ISTANBUL (Reuters) -
Masked and armed demonstrators stand near a barricade as they clash with security forces during banned Nowruz celebrations, in Gazi district in Istanbul, Sunday, March 20, 2016. Nowruz, the Farsi-language word for " new year ", is an ancient Persian festival, celebrated on the first day of spring, March 21, in Central Asian republics, Iraq, Turkey, Afghanistan and Iran.(AP Photo/Cagdas Erdogan)
Masked and armed demonstrators stand near a barricade as they clash with security forces during banned Nowruz celebrations, in Gazi district in Istanbul, Sunday. (AP Photo/Cagdas Erdogan)

Turkish newspapers carried front-page pictures on Monday of three more men believed to be planning suicide bomb attacks for the Islamic State terror group, after a suspected member of the terror group killed three Israelis and an Iranian in Istanbul.

The weekend attack on Istiklal Street, a long pedestrian avenue lined with international stores and foreign consulates, was already the fourth suicide bombing in Turkey in 2016. Two in Istanbul have been blamed on Islamic State, while the two others in the capital Ankara have been claimed by Kurdish terrorists.

The attacks have underscored Turkey’s struggle to prevent spillover from the war in neighboring Syria and have raised questions at home and among NATO allies as to whether its security services are overstretched as they fight on two fronts.

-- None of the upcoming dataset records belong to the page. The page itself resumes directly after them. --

First-principles data

formula; space group; system; experimental value; functional; remark; result
CrAs; Pnma; -; -; BLYP; -; bulk modulus 88 GPa
scheelite LuLiF4; -; -; band gap 11.0 eV (scheelite); BLYP; -; calculated band gap 7.39 eV
auricupride (AuCu3); -; -; Debye temperature 284 K; HSEsol; -; Debye temperature 283 K
Hg6Cs2S7; P4_2nm; -; band gap 1.61 eV; vdW-DF-cx; -; calculated band gap 0.68 eV
rhombohedral SbI3; R-3; -; volume 42.20 Å³/atom (diffraction); hybrid DFT (HSE06); -; volume 50.8 Å³ per atom
CdTe; -; -; volume 34.01 Å³/atom (diffraction); PBE+D3; -; volume 34.6 Å³ per atom
cubic BaF2; Fm-3m; -; formation enthalpy -1200 kJ/mol (298 K); optB88-vdW; -; energy of formation -4.13 eV per atom
RbAg2SbS4; P3221; on the r2SCAN+rVV10 structure; -; DD-r²SCANH with spin-orbit coupling; -; calculated least direct gap 2.23 eV
sanmartinite (WZnO4); -; -; volume 11.03 Å³/atom (diffraction); PBEsol, at 300 K with vibrations, on the crystal relaxed again in that; -; volume 11.0 Å³ per atom
B2 CuY; -; -; -; DFT (LDA); -; volume 19.3 Å³ per atom
PtLa; Cmcm; -; formation enthalpy -199 kJ/mol, or -1.03 eV/atom (298 K, high temperature calorimetry); optB86b-vdW; -; energy of formation -1.19 eV per atom
Ag; Fm-3m; -; shear modulus 27 GPa (approximate), Young's modulus 82.7 GPa (isotropic), Poisson's ratio 0.367 (isotropic), C11 122 GPa (cubic, single crystal, 298 K, adiabatic), C12 94 GPa (fcc, single crystal); r²SCAN+D4; -; "isotropic shear modulus 31.5 GPa; isotropic Young's modulus 86.3 GPa; isotropic Poisson's ratio 0.369; elastic constant C11 132 GPa; elastic constant C12 98.8 GPa; elastic constant C13 98.8 GPa"
MoPt2-type Pt2V; -; -; volume 14.39 Å³/atom (diffraction); r²SCAN+D4; -; volume 14.4 Å³ per atom
CsCl-type GaRh; -; -; a = 3.01 Å (CsCl type); HSE06+D3; -; lattice constant a 2.959 Å
Cr2SiO4; Fddd; -; -; BEEF-vdW; in its own antiferromagnetic order; net moment 0.00 μB per atom
Cu2La; P6/mmm; -; -; r²SCAN+rVV10; -; energy of formation -0.17 eV per atom
Rb2AgVS4; Fddd; on the r2SCAN+rVV10 structure; -; G0W0 and the Bethe-Salpeter equation, for the lowest exciton, which may be dark or indirect; estimated for the indirect exciton, with the direct one at 1.78 eV; calculated optical gap 1.69 eV
ZrSrO3; Pnma; -; formation enthalpy -1767.3 kJ/mol (298 K); vdW-DF3-opt2; -; energy of formation -3.54 eV per atom
Tl2Hg3S4; C2/c; -; -; DFT (PBE); it relaxed far from the starting structure; "lattice constant a 12.131 Å; lattice constant b 6.759 Å; lattice constant c 13.827 Å; cell angle β 109.57 degrees"
CdTl4I6; P4/mnc; -; -; r²SCAN0; -; energy of formation -0.83 eV per atom
zincblende CdS; F-43m; -; a = 5.83 Å (cF8); vdW-DF3-opt2; -; lattice constant a 5.866 Å
dimorphite (As4S3); Pnma; -; -; rVV10; -; energy of formation -0.10 eV per atom
CsCl-type IrSc; -; -; volume 16.48 Å³/atom (diffraction); HSE06+D3; -; volume 15.7 Å³ per atom
fluorite-type SrCl2; -; -; -; DFT (r2SCAN); without LO-TO splitting; top optical phonon 183 cm⁻¹
Ni; -; -; volume 10.94 Å³/atom (diffraction); BLYP; -; volume 11.4 Å³ per atom
PbAlO(BO3); Pnma; -; -; r²SCAN, Reuss's bound at 300 K; -; bulk modulus 74 GPa
V3BiPb3O12; Cc; structure from r2SCAN relaxation; -; mTASK; -; calculated band gap 3.42 eV
MoAg2O4; Fd-3m; -; -; PBE+D3; D3 may have made this false; electronic permittivity 5.29
Ag2KSbS3; P-1; -; -; B3LYP; -; calculated band gap 3.07 eV
CaC2-type KO2; -; -; -; B3LYP; -; calculated band gap 2.45 eV
YSi2; P6/mmm; -; a = 3.85, c = 4.14 Å (diffraction); BLYP; -; "lattice constant a 4.169 Å; lattice constant c 4.055 Å"
AlN; -; -; electronic permittivity 4.6; r²SCANh; -; electronic permittivity 4.09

Computed values

crystal & method & remark & computed bandgap with tail states [eV] \\
\hline
glassy silicon magnesium oxynitride (Mg/(Si+Mg) = 0.28, N/(N+O) = 0.21) & HSE06 & a learned potential made the glass & 4.756 \\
DFT results

Calculations on (tert-butyl)(dimethylamino)dimethylsilane adsorbed on amorphous Al2O3 with 7.2 OH per nm² (1.11 nm² cell) with transition-state theory on ωB97M-V//r2SCAN+rVV10 (remark: not checked against measurements; one patch of a glass that a learned potential made; the slab has a lower form) yield an Arrhenius activation energy E_a,des for desorption of the intact molecule, T = 250 °C of 1.00 eV, a log10 k_des (k_des in s⁻¹) for desorption of the intact molecule at 150 °C of 7.2, a log10 k_des (k_des in s⁻¹) for desorption of the intact molecule at 250 °C of 9.5, a log10 k_des (k_des in s⁻¹) for desorption of the intact molecule at 350 °C of 11.0 and a log10 k_des (k_des in s⁻¹) for desorption of the intact molecule at 450 °C of 12.1. Calculations on (1-ethyl-1,4-cyclohexadiene)(ethylbenzene)ruthenium adsorbed on a full inhibitor layer of trimethoxy(propyl)silane (bound by Si(nPr)(OMe)3 + H* → SiC5H13O2* + CH4O; 2.8 per nm²), less one molecule per cell, on amorphous SiO2 with 4.1 OH per nm² (1.45 nm² cell) with transition-state theory on HSE06-D3(BJ)//r2SCAN+rVV10 (remark: not checked against measurements; one patch of a glass that a learned potential made; the slab has a lower form; with estimated vibrations) yield an Arrhenius activation energy E_a,des for desorption of the intact molecule, T = 250 °C of 0.91 eV, a log10 k_des (k_des in s⁻¹) for desorption of the intact molecule at 150 °C of 8.3, a log10 k_des (k_des in s⁻¹) for desorption of the intact molecule at 250 °C of 10.3 and a log10 k_des (k_des in s⁻¹) for desorption of the intact molecule at 350 °C of 11.7. With transition-state theory on HSE06-D3(BJ)//r2SCAN+rVV10, we obtain for RuO4 adsorbed on a full inhibitor layer of pivalic acid (bound by tBuCOOH + NH2* → C5H9O2* + NH3; 3.4 per nm²), less one molecule per cell, on amorphous Si3N4 with 4.3 NH2 and 4.3 NH per nm² (1.16 nm² cell) (remark: not checked against measurements; one patch of a glass that a learned potential made; the slab has a lower form; with estimated vibrations) an Arrhenius activation energy E_a,des for desorption of the intact molecule, T = 250 °C of 0.57 eV, a log10 k_des (k_des in s⁻¹) for desorption of the intact molecule at 150 °C of 8.6, a log10 k_des (k_des in s⁻¹) for desorption of the intact molecule at 250 °C of 9.9 and a log10 k_des (k_des in s⁻¹) for desorption of the intact molecule at 350 °C of 10.8. Calculations on SnCl4 adsorbed on a-HfO2 slab with 6.7 surface OH per nm² (1.19 nm² supercell) with transition-state theory on ωB97M-V//r2SCAN+rVV10 (remark: not checked against measurements; one patch of a glass that a learned potential made) yield an Arrhenius activation energy E_a,des for desorption of the intact molecule, T = 250 °C of 2.06 eV, a log10 k_des (k_des in s⁻¹) for desorption of the intact molecule at 150 °C of -6.7, a log10 k_des (k_des in s⁻¹) for desorption of the intact molecule at 250 °C of -1.9, a log10 k_des (k_des in s⁻¹) for desorption of the intact molecule at 350 °C of 1.2 and a log10 k_des (k_des in s⁻¹) for desorption of the intact molecule at 450 °C of 3.5. Calculations on MoOCl4 adsorbed on a full inhibitor layer of acetylacetone (enol) (bound by Hacac → C5H7O2* + ½ H2; 2.7 per nm²) on W (110), bare (1.48 nm² supercell) with transition-state theory on r2SCAN+rVV10 (remark: not checked against measurements; each molecule is taken to wait as the bound ion; the adsorbed precursor is ionized, so this holds only at about one per cell; with estimated vibrations) yield an Arrhenius activation energy E_a,des for desorption of the intact molecule, T = 400 °C of 1.67 eV, a lg(A/s⁻¹) for desorption of the undissociated molecule, T = 400 °C of 16.6, a log10 k_des (k_des in s⁻¹) for desorption of the intact molecule at 250 °C of 0.5, a log10 k_des (k_des in s⁻¹) for desorption of the intact molecule at 400 °C of 4.1 and a log10 k_des (k_des in s⁻¹) for desorption of the intact molecule at 550 °C of 6.4. With transition-state theory on r2SCAN+rVV10, we obtain for RuO4 adsorbed on a full inhibitor layer of benzaldehyde (bound by benzaldehyde → C7H5O* + ½ H2; 2.5 per nm²), less one molecule per cell, on Ru (0001), bare (1.57 nm² supercell) (remark: not checked against measurements; the adsorbed precursor has a lower state, perhaps behind a barrier; with estimated vibrations) an Arrhenius activation energy E_a,des for desorption of the intact molecule, T = 250 °C of 4.49 eV, a lg(A/s⁻¹) for desorption of the undissociated molecule, T = 250 °C of 17.7, a log10 k_des (k_des in s⁻¹) for desorption of the intact molecule at 150 °C of -35.8, a log10 k_des (k_des in s⁻¹) for desorption of the intact molecule at 250 °C of -25.6 and a log10 k_des (k_des in s⁻¹) for desorption of the intact molecule at 350 °C of -18.6. Calculations on MoCl5 adsorbed on a full inhibitor layer of HCOOH (bound by HCOOH → CHO2* + ½ H2; 7.2 per nm²), less one molecule per cell, on Mo (110), bare (1.54 nm² supercell) with transition-state theory on r2SCAN+rVV10 (remark: not checked against measurements; with estimated vibrations) yield an Arrhenius activation energy E_a,des for desorption of the intact molecule, T = 400 °C of 2.65 eV, a lg(A/s⁻¹) for desorption of the undissociated molecule, T = 400 °C of 18.1, a log10 k_des (k_des in s⁻¹) for desorption of the intact molecule at 250 °C of -7.5, a log10 k_des (k_des in s⁻¹) for desorption of the intact molecule at 400 °C of -1.8 and a log10 k_des (k_des in s⁻¹) for desorption of the intact molecule at 550 °C of 1.8. Calculations on tetrakis(dimethylamido)zirconium adsorbed on TiN(111) covered by a complete O layer continuing the N sublattice, with H on one third of the O atoms (0.93 nm² supercell) with transition-state theory on r2SCAN+rVV10 (remark: not checked against measurements; a lower, reacted state exists) yield an Arrhenius activation energy E_a,des for desorption of the intact molecule, T = 250 °C of 0.57 eV, a lg(A/s⁻¹) for desorption of the undissociated molecule, T = 250 °C of 18.4, a log10 k_des (k_des in s⁻¹) for desorption of the intact molecule at 150 °C of 11.6 and a log10 k_des (k_des in s⁻¹) for desorption of the intact molecule at 250 °C of 12.9. Calculations on acetic acid adsorbed on Co (0001), bare (0.84 nm² supercell) with transition-state theory on r2SCAN+rVV10 yield an Arrhenius activation energy E_a,des for desorption of the intact molecule, T = 250 °C of 0.79 eV, a lg(A/s⁻¹) for desorption of the undissociated molecule, T = 250 °C of 16.5, a log10 k_des (k_des in s⁻¹) for desorption of the intact molecule at 150 °C of 7.0, a log10 k_des (k_des in s⁻¹) for desorption of the intact molecule at 250 °C of 8.9, a log10 k_des (k_des in s⁻¹) for desorption of the intact molecule at 350 °C of 10.1 and a log10 k_des (k_des in s⁻¹) for desorption of the intact molecule at 450 °C of 10.9. With transition-state theory on HSE06-D3(BJ)//r2SCAN+rVV10, we obtain for HfCl4 adsorbed on a full inhibitor layer of aniline (bound by aniline + OH* → C6H6N* + H2O; 4.3 per nm²) on a-InGaZnO4 slab with 6.9 surface OH per nm² (1.16 nm² supercell) (remark: not checked against measurements; one patch of a glass that a learned potential made; the slab has a lower form; with estimated vibrations) an Arrhenius activation energy E_a,des for desorption of the intact molecule, T = 250 °C of 0.56 eV, a log10 k_des (k_des in s⁻¹) for desorption of the intact molecule at 150 °C of 9.8, a log10 k_des (k_des in s⁻¹) for desorption of the intact molecule at 250 °C of 11.1 and a log10 k_des (k_des in s⁻¹) for desorption of the intact molecule at 350 °C of 12.0. With transition-state theory on HSE06-D3(BJ)//r2SCAN+rVV10, we obtain for BCl3 adsorbed on amorphous Si2N2O with 1.7 NH2, 3.4 OH and 3.4 NH per nm² (1.18 nm² cell) (remark: not checked against measurements; includes a surface proton's move; one patch of a glass that a learned potential made; the slab has a lower form) an Arrhenius activation energy E_a,des for desorption of the intact molecule, T = 250 °C of 1.57 eV, a log10 k_des (k_des in s⁻¹) for desorption of the intact molecule at 150 °C of -0.9, a log10 k_des (k_des in s⁻¹) for desorption of the intact molecule at 250 °C of 2.7, a log10 k_des (k_des in s⁻¹) for desorption of the intact molecule at 350 °C of 5.1 and a log10 k_des (k_des in s⁻¹) for desorption of the intact molecule at 450 °C of 6.9. Calculations on butanethiol adsorbed on Cu (100), bare (1.01 nm² supercell) with transition-state theory on rev-vdW-DF2//r2SCAN+rVV10 (remark: this method missed its lab check on desorption) yield an Arrhenius activation energy E_a,des for desorption of the intact molecule, T = 250 °C of 0.92 eV, a log10 k_des (k_des in s⁻¹) for desorption of the intact molecule at 150 °C of 6.3, a log10 k_des (k_des in s⁻¹) for desorption of the intact molecule at 250 °C of 8.4, a log10 k_des (k_des in s⁻¹) for desorption of the intact molecule at 350 °C of 9.8 and a log10 k_des (k_des in s⁻¹) for desorption of the intact molecule at 450 °C of 10.8. With transition-state theory on HSE06-D3(BJ)//r2SCAN+rVV10, we obtain for bis(dimethylamino)dimethylsilane adsorbed on a-Ta2O5 slab with 4.7 surface OH per nm² (1.27 nm² supercell) (remark: not checked against measurements; one patch of a glass that a learned potential made; the slab has a lower form) an Arrhenius activation energy E_a,des for desorption of the intact molecule, T = 250 °C of 1.42 eV, a log10 k_des (k_des in s⁻¹) for desorption of the intact molecule at 150 °C of 3.4, a log10 k_des (k_des in s⁻¹) for desorption of the intact molecule at 250 °C of 6.6, a log10 k_des (k_des in s⁻¹) for desorption of the intact molecule at 350 °C of 8.8 and a log10 k_des (k_des in s⁻¹) for desorption of the intact molecule at 450 °C of 10.4.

## ZrAg₃KSe₄ (space group P4̄3m)
PBEsol+SOC results
volume: 29 Å³ per atom

## γ-triphosphorus pentanitride, at 16 gigapascals
r²SCAN results
remark: without LO-TO splitting
highest phonon wavenumber at q = 0 (without LO–TO splitting): 1229 cm^-1

## HfNb₃Ta₂C₆ (space group P3m1)
GGA-PBEsol results
frequency of the lowest Γ-point optical mode (negative values denote imaginary frequencies): 89.51 cm^-1
phonon contribution to the basal-plane electrical resistivity at room temperature: 22.64 μΩ·cm
c-axis ρ_e-ph at room temperature: 26.73 μΩ·cm
dimensionless electron–phonon coupling λ_el-ph: 0.687
300 K electron mean free path: 4.394 nm

## SbGa₃P₂As₂ (space group P3m1), at 4 gigapascals
GGA-PBEsol results
remark: without LO-TO splitting
highest phonon wavenumber at q = 0 (without LO–TO splitting): 375 cm^-1

## BiLi₂NaI₆ (space group R3), +3% (0001) biaxial strain, out-of-plane dimension fixed
GGA-PBEsol results
remark: without LO-TO splitting
highest phonon wavenumber at q = 0 (without LO–TO splitting): 197 cm^-1

## Pt₃TeSSe₄ (space group P3m1), under biaxial strain of +2% in the (0001) plane
LDA results
D(E) averaged from about 0.2 eV below to about 0.2 eV above E_F: 0.338 states/eV per atom

## Rb2InAlS4 (space group P2/m)
SevenNet-l3i5 (machine-learned potential) results
remark: without LO-TO splitting
highest phonon wavenumber at q = 0 (without LO–TO splitting): 293 cm^-1

## GaPtTi (space group P6₃/mmc)
r²SCAN results
frequency of the lowest Γ-point optical mode (negative values denote imaginary frequencies): 88.02 cm^-1

## TlPbTeBr (space group R3m)
GGA-PBEsol results
heat of formation: -0.6 eV atom⁻¹

## Hg₄S₂SeTe (space group Cm)
Stillinger-Weber (force field) results
remark: without LO-TO splitting
highest phonon wavenumber at q = 0 (without LO–TO splitting): 333 cm^-1

## Ge₂ZrTiO₈ (space group Cmm2), lattice fixed to that of Hf₂ZrTiO₈
HSE results
theoretical band-gap energy: 3.3 eV

## RbKAlF5 (space group Pmmm), +4.5% shear strain between [010] and [100]
r2SCAN+D3(BJ) results
frequency of the lowest Γ-point optical mode (negative values denote imaginary frequencies): 75.30 cm^-1
ε_∞ (isotropic average): 1.852
directionally averaged long-wavelength refractive index: 1.361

Simulation summary

DFT-HSE06 run on HfFePd6 in P4/mmm (remark: not the ground state; doubtful: the average over energy may be far from the value at the Fermi level itself, and can even change the other way) finished: average DOS within approximately ±0.4 eV of the Fermi level = 0.249 states/eV per atom
rVV10 run on CS2 in P42/mnm, at 6 GPa finished: average electron effective mass = 0.66 mₑ
DFT-PBEsol run on MnIn2SnO6 in R3, +3% biaxial strain in the (10-10) plane, other dimensions held finished: average DOS within approximately ±0.2 eV of the Fermi level = 0.221 states/eV per atom, spin polarisation near the Fermi level = 94.33 %, largest local spin magnetic moment μ_spin = 4.396 Bohr magnetons, E(ε) − E(0) = 21.03 meV atom⁻¹, ⟨σ∥⟩ (tension positive) = 8.941 GPa
vdW-DF2 run on Sr3Sn2GeF18 in R32 (remark: doubtful: it includes the strain energy of another functional's geometry) finished: E_f = -3.2 eV per atom
DFT-r2SCAN run on KCoGaF6 in P312 finished: density = 3.451 g/cm^3, average nearest-neighbor distance ⟨dNN⟩ = 2.004 angstrom, cell length a = 5.265 angstrom, cell length c = 5.647 angstrom, average Co-site bond length (4 nearest neighbors) = 2.035 angstrom
DFT-HSE06 run on Cs2Hg2Te3 in C2/m finished: calculated smallest valence-to-conduction band gap at the same k-point = 0.971 eV
DFT-PBEsol run on Zr3NbMg2C2 in P-6m2 finished: E_f = -0.5 eV per atom
PET-OMAD-S (machine-learned potential) run on In4PBi2Sb in I-4 finished: compression modulus = 41 GPa
DSH run on GeClBr in C2/m, at 6 GPa finished: calculated smallest valence-to-conduction band gap at the same k-point = 3.108 eV
DFT-r2SCAN run on MoFe2Pt3 in P4/mmm, -1.6% biaxial strain in the (001) plane finished: total magnetic moment per atom = 1.2 μB/atom
PET-OMat-S+D3(BJ) (machine-learned potential) run on Cu2CdSiTe4 in Ama2 finished: volume per atom = 27 Å^3/atom
DFT (LDA) run on AgAs2BiSe6, nanosheet, on the lattice of AgP2BiSe6 finished: hole effective mass (harmonic mean over directions) = 0.197 mₑ
DFT-PBEsol run on Sc2CoSiGe in C2/m finished: E_f = -0.9 eV per atom
DFT-r2SCAN run on AgH2OCl in Pmma, +2% biaxial strain in the (001) plane, other dimensions held finished: average electron effective mass = 0.39 mₑ
DFT-PBEsol run on ScSbSe3 in Cc finished: hole effective mass (harmonic mean over directions) = 0.412 mₑ
PET-OMat-S (machine-learned potential) run on LiMnAs in P4/nmm, +1% biaxial strain in the (100) plane finished: volume per atom = 16 Å^3/atom [experiment: unstrained LiMnAs (P4/nmm): volume = 18.72 Å³/atom (diffraction)]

At least half a dozen newspapers from across the political spectrum carried head-and-shoulders pictures of three suspected Islamic State members, saying they had been given instructions to carry out further attacks in crowded areas, primarily in Istanbul.

“All provincial police units have taken action to try to capture the three terrorists suspected of being Islamic State members planning sensational attacks,” the state-run Anadolu news agency said, citing unnamed security sources and describing them as part of an “active cell” in Turkey.

Turkey is part of a U.S.-led coalition against Islamic State in Syria and Iraq but is also battling Kurdish terrorists in its southeast, a conflict President Tayyip Erdogan sees as fueled by Kurdish militia gains in Syria.